The Other Worlds Shrine

Your place for discussion about RPGs, gaming, music, movies, anime, computers, sports, and any other stuff we care to talk about... 

  • Why game designer fail

  • Because playing them is not enough, we have to bitch about them daily, too. We had a Gameplay forum, but it got replaced by GameFAQs.
Because playing them is not enough, we have to bitch about them daily, too. We had a Gameplay forum, but it got replaced by GameFAQs.
 #157061  by Don
 Sat Jul 14, 2012 1:22 pm
I found this article:

http://www.sirlin.net/blog/2012/5/3/dia ... ystem.html

I could go over why this article sucks, but I'll just say this is the first guy I've ran into who thinks Diablo 3's ability system was better than Diablo 2's besides the maker of Diablo, so that puts him at 2 versus 2 million. Not saying Diablo 2's system has no room for improvement or even all that great, but Diablo 3's system wasn't even close to good.

A while back I was saying that maybe all designers need to be forced to play their game and be fired if they can't complete it in a reasonable certain time and I think this is a pretty good example of this. Yes if you're just writing it on paper Diablo 3's system sounds like it's pretty good. If you actually have to play the game for extended period of time, you'll see that it really doesn't work because at best you're locked into one of the 3 viable builds. Perhaps its failure is because of other game design elements but you can't just say 'my part of the game is flawless it's the other guys who screwed up'. Yes a Diablo 2 tree system would probably still lock you into one of 3 viable builds for Inferno given Diablo 3 but people associate Diablo 2's tree system with Diablo 2's difficulty where almost anything is viable. You can't say 'well our game doesn't allow viable builds beyond 3 per class so your system would just be as bad' because that's not what you're comparing against. People associate Diablo 2 with tons of viable builds, and Diablo 3 has very few viable builds.
 #157070  by Don
 Sat Jul 14, 2012 6:24 pm
Some more random thoughts. While people who are bad at gaming usually don't give useful feedback, I've found that people who are actually good are often even worse. In virtually every genre you can find countless example of a dev claiming something is not broken because it's intended this way and if you only get good enough or whatever it works. Problem is that there is virtually no chance any designer is anywhere near the top of the genre he's playing simply because to get that good would mean you'd never have the time to do your job. In the grand scheme of things, anyone who thinks they're good, myself included, probably sucks compared to someone out there so L2P arguments are almost always fail because there's always going to be someone who can stomp you and make you look stupid.

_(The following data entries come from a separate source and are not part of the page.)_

formula, space group, functional, result
Mn3Ga2O8, C2/m, r2SCAN+U, average atomic basin volume of manganese from Bader analysis 7.7 Å^3; average atomic basin volume of gallium from Bader analysis 8.0 Å^3; average atomic basin volume of oxygen from Bader analysis 12.8 Å^3
YTiSi3, P6_3/mmc, r2SCAN meta-GGA, average atomic basin volume of yttrium from Bader analysis 15.3 Å^3; average atomic basin volume of titanium from Bader analysis 10.7 Å^3; average atomic basin volume of silicon from Bader analysis 21.4 Å^3
NaBa3Gd3Si6O20, Ama2, r2SCAN meta-GGA, average atomic basin volume of sodium from Bader analysis 9.5 Å^3; average atomic basin volume of barium from Bader analysis 24.8 Å^3; average atomic basin volume of gadolinium from Bader analysis 14.5 Å^3; average atomic basin volume of silicon from Bader analysis 2.8 Å^3; average atomic basin volume of oxygen from Bader analysis 16.8 Å^3
Pd8CuSi2, Immm, r2SCAN meta-GGA, average atomic basin volume of palladium from Bader analysis 15.6 Å^3; average atomic basin volume of copper from Bader analysis 11.2 Å^3; average atomic basin volume of silicon from Bader analysis 10.8 Å^3
La2Cu3Ga2, C2/m, r2SCAN meta-GGA, average atomic basin volume of lanthanum from Bader analysis 23.9 Å^3; average atomic basin volume of copper from Bader analysis 17.9 Å^3; average atomic basin volume of gallium from Bader analysis 22.6 Å^3
La2YP3, P-3m1, r2SCAN+rVV10, average atomic basin volume of lanthanum from Bader analysis 21.9 Å^3; average atomic basin volume of yttrium from Bader analysis 15.7 Å^3; average atomic basin volume of phosphorus from Bader analysis 32.1 Å^3
Fe2Pd5Pt, Pbam, r2SCAN meta-GGA, average atomic basin volume of iron from Bader analysis 10.6 Å^3; average atomic basin volume of palladium from Bader analysis 15.3 Å^3; average atomic basin volume of platinum from Bader analysis 17.7 Å^3
TbPo, Fm-3m, r2SCAN+rVV10, average atomic basin volume of terbium from Bader analysis 20.1 Å^3; average atomic basin volume of polonium from Bader analysis 42.4 Å^3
- orthorhombic FeGa2O4 (space group Imma, No. 74): r2SCAN+U (remark: without scattering by spins) BTE-calculated LTC along the a axis at 300 K using r2SCAN+U 21.11 W/(m·K), b-axis lattice thermal conductivity κl at T = 300 K from Boltzmann transport theory at the r²SCAN+U level 22.22 W/(m·K), κL along c at 300 K (r2SCAN+U, phonon BTE) 21.17 W/(m·K), phonon thermal conductivity κph in the direction where it is highest, from the Boltzmann equation with r2SCAN+U at 300 K 22.22 W/(m·K), average lattice thermal conductivity of the isotopically pure crystal at 300 K (BTE, r2SCAN+U) 21.67 W/(m·K)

DFT results

With HSE06, we obtain for AlF6Li2Na in R-3 an energy of formation of -3.33 eV per atom.

Calculations on Ba4MgSe5 in R-3m with SevenNet-l3i5 (machine-learned potential) yield a shear modulus (Hill average) of 11.12 GPa, a Young's modulus (Hill average) of 30.33 GPa, an elastic constant C11 of 45.90 GPa, an elastic constant C12 of 35.67 GPa, an elastic constant C13 of 28.68 GPa and an elastic constant C33 of 57.50 GPa.

With r2SCAN+rVV10, we obtain for CuPdSc in Cmcm a density of states within about 0.2 eV of the Fermi level of 0.669 states/eV per atom.

Calculations on In4N2PSb in P3m1 (-2% biaxial strain in the (0001) plane) with GAM yield a mean in-plane stress, positive in tension of -1.903 GPa.

With PBEsol+D3(BJ), we obtain for CaClO2Sb in P2_1/m (+2% biaxial strain in the (001) plane) a volume of 18.4 Å³ per atom.

With EAM (force field), we obtain for Cu3PtTa2 in R-3m (on the lattice of Ta2PtAl3) (remark: doubtful: it relaxed to a cell whose proportions differ from the given one's by over 8%) a lowest optical phonon at the zone centre (negative if imaginary) of -72.35 cm⁻¹.

Calculations on Al2BGaP4 in R3m (+2.4% biaxial strain in the (0001) plane) with r2SCAN yield a strain normal to the (0001) plane of -1.011 %.

With r2SCAN, we obtain for Ga5P4Sb in I-4m2 (on the lattice of Ga5As4Sb) (remark: without LO-TO splitting) a top optical phonon of 339 cm⁻¹.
DFT results

Compound, Space group, Functional, Remark, net magnetization [μB/atom]
cubic SnPtCa, F-43m, PBE, -, 0.00
CaEr4Sn4Te11, C2/m, r2SCAN, 4f moments left out, 0.00
trigonal sodium hexafluorohafnate, P-3m1, r2SCAN, -, 0.00
orthorhombic erbium monosilicide, Cmcm, r2SCAN, 4f moments left out, 0.00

First-principles data

crystal & space group & system & theory & remark & result \\
\hline
Nb2O5(010) slab & Pmmn, #59 & 13.0 Å film & PBEsol & - & surface energy 0.79 J/m2 \\
Cu2S3O12 & R-3 & Cd substituting for Cu (site 2 of 2), 1 in 4 & PBE & - & mean distance from the doped site to its 6 nearest neighbours 2.301 Å; change in volume per atom 2.097 % \\
Ga2TeSe & P3m1 & sheet, 3 layers & revPBE+D3(BJ) & - & hole mass (harmonic mean over directions) 1.420 m_e \\
B2 MgSc & - & - & PBEsol & - & density of states within about 0.4 eV of the Fermi level 1.114 states/eV per atom \\
GaAl4As5 & Imm2 & (100) surface, 6.0 Å film & LDA & doubtful: it includes the strain energy of another functional's geometry & surface energy 0.94 J/m2 \\
Zn3S2Se(100) slab & Imm2, #44 & 7.7 Å film & Stillinger-Weber (force field) & - & surface energy 1.08 J/m2 \\
ScGaS3 & - & neutral antisite Sc on the Ga sublattice (ScGa) in a sheet, 35-atom cell, from the pure elements & MACE-MPA-0 (machine-learned potential) & - & defect formation energy -2.22 eV \\
ordered Sc0.5Al0.25In0.25N & Cm, #8 & - & PBE & doubtful: it includes the strain energy of another functional's geometry & energy of formation -1.07 eV/atom \\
Computed values

1. Ta2HfNiO8 (Cmm2): PBE calculated energy band gap 1.60 eV
2. Ru4Mn3CeO12 (Im-3): r2SCAN+U calculated energy band gap 0.00 eV
3. SrMgC2O6 (R-3c): DD-r2SCANH with spin-orbit coupling calculated energy band gap 9.78 eV
4. Si2CN4 (Aea2): DD-r2SCANH calculated energy band gap 7.23 eV
5. FeCu2Na3O6 (C2/m): r2SCAN+U calculated energy band gap 0.56 eV
6. Cr3LiTeO8 (R3m): r2SCAN+U calculated energy band gap 1.19 eV
7. BeLiN (Pnma): HSE06 calculated energy band gap 4.06 eV
8. Fe2CuAgTe4 (I222): r2SCAN calculated energy band gap 0.26 eV
9. SnP2S6 (R3): DD-r2SCANH with spin-orbit coupling calculated energy band gap 2.51 eV; vs observed: band gap = 2.3 eV (layered rhombohedral R3, single crystal, UV-Vis-NIR transmission)
10. RhPSe (P2_13): HSE06 with spin-orbit coupling calculated energy band gap 1.80 eV
11. FeLiF4 (I4_1md): HSE06 calculated energy band gap 5.20 eV
12. HgEuGeSe4 (Ama2): r2SCAN+rVV10 calculated energy band gap 0.15 eV; vs observed: band gap = 1.97 eV (orthorhombic)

DFT results

Compound	Space group	System	Theory	Remark	Result
PdPtSi$_2$(010) surface	Pmc2$_1$	18.3 Å film	MACE-MPA-0 (machine-learned potential)	-	surface energy 1.75 J m-2
TaNb3V2C6	C2/m	(100) surface, 4.6 Å film	DFT (PBEsol)	-	surface energy 3.38 J m-2
WHf$_4$C$_5$	R$\bar{3}$m	Ta substituting for Hf (site 1 of 2), 1 in 12	DFT (r2SCAN)	-	DOS within ~0.4 eV of E$_F$ 0.168 states/eV per atom
W$_4$S$_7$Te	P3m1	neutral vacancy on the W sublattice (site 3 of 4), 36-atom cell, from the pure elements	DFT-LDA	doubtful: it includes the strain energy of another functional's geometry	energy of formation 6.46 eV
Ti2Ni2SnSi	Pmn21	-	revPBE	doubtful: it includes the strain energy of another functional's geometry	enthalpy of formation -0.53 eV/atom
Al$_2$InP$_3$(11$\bar{2}$0) surface	P3m1	5.9 Å film	PBE+D3	-	calculated E$_{gap}$ 0.56 eV
CaN$_2$(100) surface	I4/mmm	8.9 Å film	PBE+D4	-	DOS within ~0.2 eV of E$_F$ 0.562 states/eV per atom
orthorhombic CoTe$_2$	-	-	DFT (PBE)	-	DOS within ~0.4 eV of E$_F$ 0.735 states/eV per atom; spin polarization near the Fermi level 0.26 %; highest spin magnetic moment among all atomic sites 0.249 μ_B
SnGeS$_2$	Pmc2$_1$	two-dimensional crystal, 1 layer	DFT (PBEsol)	doubtful	electron affinity 3.72 eV
Ge$_{15}$Si	P3m1	neutral vacancy on the Ge sublattice (site 10 of 15), 48-atom cell, Si-rich	DFT (PBEsol)	-	energy of formation 2.14 eV
CoMnVTi	P4mm	-	PET-OMat-S (machine-learned potential)	-	incompressibility 185 GPa
α-AlLiO$_2$	R$\bar{3}$m	neutral H interstitial, 28-atom cell	DFT (PBEsol)	-	maximum host-atom displacement Δr$_{max}$ 0.134 Å
Sn$_2$Ge$_4$Te$_3$Se$_3$	Cm	-	SevenNet-l3i5 (machine-learned potential)	-	S-wave velocity of the polycrystalline material 1.467 km s⁻¹; Debye temperature Θ$_D$ from the average sound velocity 161.2 K
1T-TiSSe	P3m1	sheet, 4 layers	DFT-LDA	-	DOS within ~0.2 eV of E$_F$ 0.263 states/eV per atom
parascandolaite (MgKF$_3$)	-	Hg substituting for K, 1 in 7	HSE06@PBE	-	calculated maximum gap around the Fermi energy 4.651 eV; calculated energy gap between occupied and unoccupied states 1.328 eV; net spin magnetic moment per cell 1 μ_B; highest spin magnetic moment among all atomic sites 0.437 μ_B
YSc2N3	Immm	(001) surface, 9.8 Å film	DFT (PBEsol)	doubtful: the gap is so narrow that the bands may be crossed or inverted	calculated minimum direct energy gap 0.279 eV
MnV$_3$Ta$_2$	R$\bar{3}$m	neutral Mn-on-Ta antisite, 24-atom cell	DFT (PBEsol)	-	mean outward displacement of first-shell atoms from the defect site -0.015 Å; maximum host-atom displacement Δr$_{max}$ 0.025 Å
Cs$_4$I$_3$Br	Im$\bar{3}$m	-	DFT (PBE)	-	directionally averaged hole effective mass (harmonic mean) 0.996 mₑ; polycrystalline shear modulus in the Voigt-Reuss-Hill approximation 5.70 GPa; Young's modulus E in the Hill approximation 14.44 GPa; maximum zone-centre vibrational frequency of the computational cell 63.45 cm⁻¹; enthalpy of mixing ΔH$_{mix}$ from the Pm$\bar{3}$m end members CsBr and CsI 8.750 meV per atom; Poisson's ratio (Voigt–Reuss–Hill average) 0.267
VNbZnCdO$_7$	P1	-	DFT (r2SCAN)	doubtful: it includes the strain energy of another functional's geometry	enthalpy of formation -2.23 eV/atom
Nb$_2$LiKO$_6$	R3	-	DFT (PBEsol)	-	crystallographic density D$_x$ 4.405 g/cm³; average nearest-neighbor distance 1.979 Å; cell parameter a 5.539 Å; average distance between Nb and its 6 nearest neighbours 2.001 Å
In$_2$SeS	R3m	-	PBE+D3(BJ)	-	cell parameter a 3.960 Å; c-axis length 48.99 Å
CuPt-ordered GaInSb$_2$	-	neutral vacancy on the Sb sublattice (next to 1 Ga and 3 In), 28-atom cell	PBEsol+D3(BJ)	-	calculated energy gap between occupied and unoccupied states 0.000 eV
GaInTe$_2$(11$\bar{2}$0) surface	R$\bar{3}$m	6.3 Å film	DFT-LDA	-	surface energy 0.49 J m-2
antifluorite K$_2$Se	-	-	HSE06@PBE	-	calculated E$_{gap}$ 3.20 eV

DFT results

PBEsol run on Co-Zn compound CoZn (P-6m2, No. 187), (11-20) facet, 3.8 Å thin film finished: vacuum work function = 4.04 eV
r²SCAN run on NbMoSe4 (niobium molybdenum selenide) (Pmmn, No. 59), isolated sheet, layer count 2 finished: vacuum work function = 5.67 eV
HSE06 run on Sb6SSe4Te4, Si-on-Sb substitution (site 3 of 4) in a sheet, 16.7% Si substitution (remark: doubtful: a missing or small moment may come from starting with too little spin, or none) finished: vacuum work function = 4.90 eV
PBE run on La-Y compound LaY (R-3m, No. 166), (10-10) facet, 4.2 Å thin film finished: vacuum work function = 2.97 eV
r²SCAN run on Nb2MoSi6 (niobium molybdenum silicide) (C222, No. 21), (0 0 1) facet, 19.6 Å thin film finished: vacuum work function = 3.88 eV
LDA run on Ba-Tl compound BaTl2 (P6_3/mmc, No. 194), (10-10) facet, 9.1 Å thin film finished: vacuum work function = 4.16 eV
r2SCAN+D3(BJ)-ATM run on rhombohedral Bi (R-3m), (10-11) surface, 15.1 Å film finished: vacuum work function = 4.35 eV; vs measured: Bi (R-3m): work function = 4.22 eV (relatively uncertain value, photoemission)
PBE run on MnP-type nickel germanide (0 0 1), 8.6 Å thin film finished: vacuum work function = 4.52 eV
rev-vdW-DF2 run on GeSb2Se2Te2 (R3m), sheet, 2 layers (remark: doubtful) finished: vacuum work function = 5.95 eV
PBE run on Mo2AsP (1 0 0) (Pmn2_1, No. 31), 9.9 Å thin film finished: vacuum work function = 4.37 eV
LDA run on AuCu3Sn4 (C2/m), (010) surface, 6.4 Å film finished: vacuum work function = 4.47 eV
PBEsol run on Cr-Co-Cu compound CrCoCu (Imm2, No. 44), (1 0 0) facet, 3.7 Å thin film (remark: doubtful) finished: vacuum work function = 4.44 eV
{"compound": "Fr2NaLiSe2", "space_group": "P-4m2", "system": "+3% uniaxial strain along [100]", "method": "HSE06", "c-axis lattice parameter [angstrom]": 8.109, "density [g cm⁻³]": 5.274, "average nearest-neighbor distance ⟨dNN⟩ [angstrom]": 3.113, "shortest Na–X distance (X in the first shell) [angstrom]": 2.838, "maximum distance from Na to its first-shell neighbors [angstrom]": 2.893, "average transverse strain [%]": -0.925}
{"compound": "Ti2TaNbCo2Al10", "space_group": "I4/mmm", "method": "GAM", "density of states N(E) averaged over approximately EF ± 0.4 eV [states/eV per atom]": 0.808}
{"compound": "Mg2HgZn2Te5", "space_group": "I-4m2", "method": "HSEsol", "calculated Eg [eV]": 1.71}
{"compound": "C4N5S3", "space_group": "P-1", "method": "optPBE-vdW", "density of states N(E) averaged over approximately EF ± 0.4 eV [states/eV per atom]": 0.195}
{"compound": "SnWS2Se2", "space_group": "P-3m1", "method": "HSE06", "remark": "doubtful: it includes the strain energy of another functional's geometry", "ΔHf [eV atom⁻¹]": -0.27}
{"compound": "Cu4ZnCdSn2S8", "space_group": "C2", "system": "+1% biaxial strain parallel to (001)", "method": "HSE06", "calculated minimum direct band gap [eV]": 1.346, "E_strained − E_unstrained [meV atom⁻¹]": 1.480, "avg. in-plane stress (+ = tension) [GPa]": 1.227}
{"compound": "La2FeRu2Ni", "space_group": "C2/m", "method": "r2SCAN", "density of states N(E) averaged over approximately EF ± 0.2 eV [states/eV per atom]": 0.717, "degree of spin polarisation around EF [%]": -25.81, "highest spin moment of any atom [Bohr magnetons]": 2.942}
{"compound": "GeSn3S6Te2", "space_group": "P3m1", "method": "SOGGA", "density of states N(E) averaged over approximately EF ± 0.4 eV [states/eV per atom]": 0.275}
{"compound": "V6WSi", "space_group": "Pm-3", "method": "BEEF-vdW", "density of states N(E) averaged over approximately EF ± 0.2 eV [states/eV per atom]": 0.864}
{"compound": "PuBr3", "system": "ultrathin sheet", "method": "PBEsol", "highest spin moment of any atom [Bohr magnetons]": 4.768}
{"compound": "Fe5Co2Ni", "space_group": "Cmm2", "system": "uniaxial strain ε = -1% along [100]", "method": "PBEsol", "a-axis lattice constant [angstrom]": 2.782, "b-axis lattice constant [angstrom]": 3.944, "c-axis lattice parameter [angstrom]": 15.82, "density [g cm⁻³]": 8.723, "average nearest-neighbor distance ⟨dNN⟩ [angstrom]": 2.409, "shortest Fe–X distance (X in the first shell) [angstrom]": 2.405}
{"compound": "Fr3YLu2S6", "space_group": "C2/m", "system": "at 1 GPa", "method": "HSE06", "remark": "doubtful", "average electron effective mass [m_0]": 0.42}
{"compound": "CrFe2Pd", "space_group": "Fm-3m", "method": "PET-OMat-S (machine-learned potential)", "remark": "not the ground state", "average volume per atom [Å³ per atom]": 13.1}
{"compound": "Mn5Fe2Pd7", "space_group": "P4/mmm", "system": "on the lattice of Mn5Fe2Ni7", "method": "HSE06", "total magnetic moment per atom [Bohr magnetons per atom]": 2.18}
{"compound": "Pb3Sn3S2Te4", "space_group": "P4mm", "method": "MACE-MPA-0 (machine-learned potential)", "average volume per atom [Å³ per atom]": 31.7}
{"compound": "BaRhSeO6", "space_group": "P312", "method": "MACE-MPA-0 (machine-learned potential)", "G_Hill [GPa]": 35.22, "Young's modulus (Voigt–Reuss–Hill average) [GPa]": 93.17, "elastic tensor component C11 [GPa]": 170.2, "elastic tensor component C12 [GPa]": 75.02, "elastic tensor component C13 [GPa]": 49.92, "elastic tensor component C33 [GPa]": 118.2}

CuRbSe4 (space group P2_12_12_1), neutral copper vacancy (V_Cu), Cu-rich; DFT (r2SCAN); E_form 1.07 eV
RhSSn (space group Pbca), neutral rhodium vacancy (V_Rh), Rh-rich; DFT (r2SCAN); E_form 2.85 eV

Computed values

copper selenite (CuSeO3) (P21/m, No. 11), at the lattice parameters of AgSeO3 by DFT-PBEsol -> density of states within about 0.4 eV of the Fermi level 0.450 states/eV per atom, spin polarisation near the Fermi level -26.68 %, largest spin moment on one atom 0.379 μB [measured: unstrained CuSeO3 (monoclinic, P21/c): ordered moment 0.46 μB (for Cu, 1.5 K, neutron diffraction)]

DFT results

Calculations on CuZnMo2O8 in P1 with r²SCAN+U yield a shear modulus of elasticity of 22 GPa and an E of 59 GPa.

Calculations on D03 TaW3 with r2SCAN meta-GGA yield a shear modulus of elasticity of 128 GPa and an E of 335 GPa.

Calculations on Mn2Sn3O8 in C2/m with r2SCAN meta-GGA yield a shear modulus of elasticity of 42 GPa and an E of 113 GPa.

Calculations on LaIrO5 in P-1 with r2SCAN meta-GGA yield a shear modulus of elasticity of 31 GPa and an E of 81 GPa.

Calculations on Ti2Ga in P63/mmc with r2SCAN meta-GGA yield a shear modulus of elasticity of 71 GPa and an E of 178 GPa.

Calculations on LaO6RuSrZn in Pc, #7 with r2SCAN meta-GGA yield a shear modulus of elasticity of 62 GPa and an E of 164 GPa.

Calculations on ZnMnS2 in P3m1 with r²SCAN+U yield a shear modulus of elasticity of 25 GPa and an E of 66 GPa.

Calculations on double perovskite Ba2O6SbSc with r2SCAN meta-GGA yield a shear modulus of elasticity of 101 GPa and an E of 248 GPa.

Formula, System, Theory, Shortest Cl_ads–Pd_surf bond distance [Å]
chlorine adatom on a clean palladium (111) surface, surface coverage 0.95 /nm², r2SCAN+rVV10, 2.42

Q: What does SevenNet-l3i5 (machine-learned potential) give for Au2TiSc (Pmm2, #25) ((3,3) superlattice)?
A: The Hill-averaged shear modulus GH is 21.84 GPa, the Young's modulus (Voigt–Reuss–Hill average) is 61.50 GPa, the Poisson's ratio (Voigt–Reuss–Hill average) is 0.408, the polycrystalline longitudinal sound velocity is 3.606 km/s, the polycrystalline transverse sound velocity is 1.421 km/s and the θD^el is 180.7 K.

Task: estimate the WC result for LuY (P-6m2, #187) ((3,3) superlattice).
Answer: electronic density of states near the Fermi level (within about 0.4 eV) 1.635 states/eV per atom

At any rate catering the game to good players is totally not profitable and no company is in the business of doing that. Outside of a few fringe 'super duper hardcore' games, the goal is try to reach out to as many people as possible. One of the developer for Torchlight 2 recently had an interview saying basically he's not here to figure out how to balance, because that problem is too hard. He's here to figure out how he can have fun because then at least there's some chance that you, the player, might find the game fun too. It is literally impossible for anybody to figure out if rank 1 fireball does 50-60 instead of 52-64 damage does that make the game more balanced or less balanced, but it's not too hard to figure out that if fireball does enough damage that it blows up most enemies you encounter at that level then the game is pretty fun. Likewise you'll never figure out how to put classes balanced in say a MMORPG PvP but you can easily figure out walking in and dying in 3 seconds is probably not very fun, so you should try to avoid doing that.

I remember seeing an interview with Sid Meier and you can tell based on what he says, he actually doesn't understand strategic warfare concepts very well at all, but he's very good at implmenting a system that's pretty fun. It actually doesn't matter if his concept of strategy doesn't actually match reality as long as it's fun. There's no reason for me to believe Miyamoto is going to be super awesome at playing platformer games, or Inafune is going to beat a Megaman game without a sweat, but there's absolutely no reason why they'd need to be good at whatever games they design to design a good game.